* [EXERCISE INSTRUCTIONS]
a. Decide whether each of these statements agrees with the problem description on step by step sums, answering yes or no and quoting the words that settle it: (i) The elements of nums are added from right to left. (ii) The initial value startValue is positive. (iii) The problem is rated easy.
b. According to the problem description on step by step sums, what output is given for Example 1?

* [EXERCISE PASSAGE]

*** Begin section ***

Formatted question description: https://leetcode.ca/all/1413.html

1413. Minimum Value to Get Positive Step by Step Sum (Easy)

Given an array of integers nums, you start with an initial positive value startValue.

In each iteration, you calculate the step by step sum of startValue plus elements in nums (from left to right).

Return the minimum positive value of startValue such that the step by step sum is never less than 1.

 

Example 1:

Input: nums = [-3,2,-3,4,2]
Output: 5
Explanation: If you choose startValue = 4, in the third iteration your step by step sum is less than 1.

*** End section ***

* [MATERIAL PROVIDED]
*** Begin section ***

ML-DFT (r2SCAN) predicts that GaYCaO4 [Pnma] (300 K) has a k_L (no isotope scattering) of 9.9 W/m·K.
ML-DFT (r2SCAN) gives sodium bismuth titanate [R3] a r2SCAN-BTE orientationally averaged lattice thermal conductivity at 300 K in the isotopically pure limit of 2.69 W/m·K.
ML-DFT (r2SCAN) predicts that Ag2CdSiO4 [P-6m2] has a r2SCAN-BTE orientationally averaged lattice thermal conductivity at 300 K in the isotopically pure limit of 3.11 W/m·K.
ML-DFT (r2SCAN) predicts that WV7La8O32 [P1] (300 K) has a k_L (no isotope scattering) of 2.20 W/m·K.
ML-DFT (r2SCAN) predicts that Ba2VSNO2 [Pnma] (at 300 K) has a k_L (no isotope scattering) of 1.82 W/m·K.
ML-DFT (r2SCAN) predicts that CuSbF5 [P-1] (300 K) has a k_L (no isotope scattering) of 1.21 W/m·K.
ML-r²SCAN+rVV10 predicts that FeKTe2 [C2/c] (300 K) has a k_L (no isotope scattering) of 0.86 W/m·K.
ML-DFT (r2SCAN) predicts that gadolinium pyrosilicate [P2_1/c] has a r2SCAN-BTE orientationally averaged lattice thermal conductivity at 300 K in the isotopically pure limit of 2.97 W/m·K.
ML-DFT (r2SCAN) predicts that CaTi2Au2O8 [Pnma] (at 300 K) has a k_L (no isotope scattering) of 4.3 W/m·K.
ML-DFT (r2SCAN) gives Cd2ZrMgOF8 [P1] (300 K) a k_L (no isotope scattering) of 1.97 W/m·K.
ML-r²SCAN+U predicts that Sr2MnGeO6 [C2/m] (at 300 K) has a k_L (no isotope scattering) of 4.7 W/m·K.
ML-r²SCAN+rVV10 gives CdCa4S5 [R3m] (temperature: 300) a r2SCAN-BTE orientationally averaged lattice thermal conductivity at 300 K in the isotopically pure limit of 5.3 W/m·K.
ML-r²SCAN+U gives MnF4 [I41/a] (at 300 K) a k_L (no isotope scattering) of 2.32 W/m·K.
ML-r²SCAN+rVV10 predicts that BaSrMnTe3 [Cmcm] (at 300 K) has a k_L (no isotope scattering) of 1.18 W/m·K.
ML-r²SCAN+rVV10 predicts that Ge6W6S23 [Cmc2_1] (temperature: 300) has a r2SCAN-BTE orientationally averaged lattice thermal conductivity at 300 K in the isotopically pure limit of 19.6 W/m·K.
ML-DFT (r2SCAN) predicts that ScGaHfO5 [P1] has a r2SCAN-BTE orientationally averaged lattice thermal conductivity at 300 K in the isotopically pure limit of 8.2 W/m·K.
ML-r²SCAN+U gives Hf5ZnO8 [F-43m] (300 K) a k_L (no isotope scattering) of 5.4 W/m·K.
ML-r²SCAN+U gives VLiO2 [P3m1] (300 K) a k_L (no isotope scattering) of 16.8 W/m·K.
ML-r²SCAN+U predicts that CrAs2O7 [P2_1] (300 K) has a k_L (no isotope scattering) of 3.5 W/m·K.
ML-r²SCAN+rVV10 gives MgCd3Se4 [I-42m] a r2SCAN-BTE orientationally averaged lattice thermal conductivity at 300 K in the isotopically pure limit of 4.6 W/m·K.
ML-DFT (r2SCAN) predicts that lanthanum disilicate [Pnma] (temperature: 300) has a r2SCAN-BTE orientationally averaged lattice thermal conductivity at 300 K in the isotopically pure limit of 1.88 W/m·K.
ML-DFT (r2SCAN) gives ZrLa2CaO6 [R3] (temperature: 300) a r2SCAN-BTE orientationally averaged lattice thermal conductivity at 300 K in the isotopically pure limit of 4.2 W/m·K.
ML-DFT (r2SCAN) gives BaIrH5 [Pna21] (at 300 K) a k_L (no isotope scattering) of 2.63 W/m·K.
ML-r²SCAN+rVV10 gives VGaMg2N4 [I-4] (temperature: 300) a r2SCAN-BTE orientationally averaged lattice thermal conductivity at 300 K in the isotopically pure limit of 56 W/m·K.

*** End section ***

* [EXERCISE SOLUTIONS]
a. (i) No: "from left to right". (ii) Yes: "an initial positive value startValue". (iii) Yes: "(Easy)".

b. 5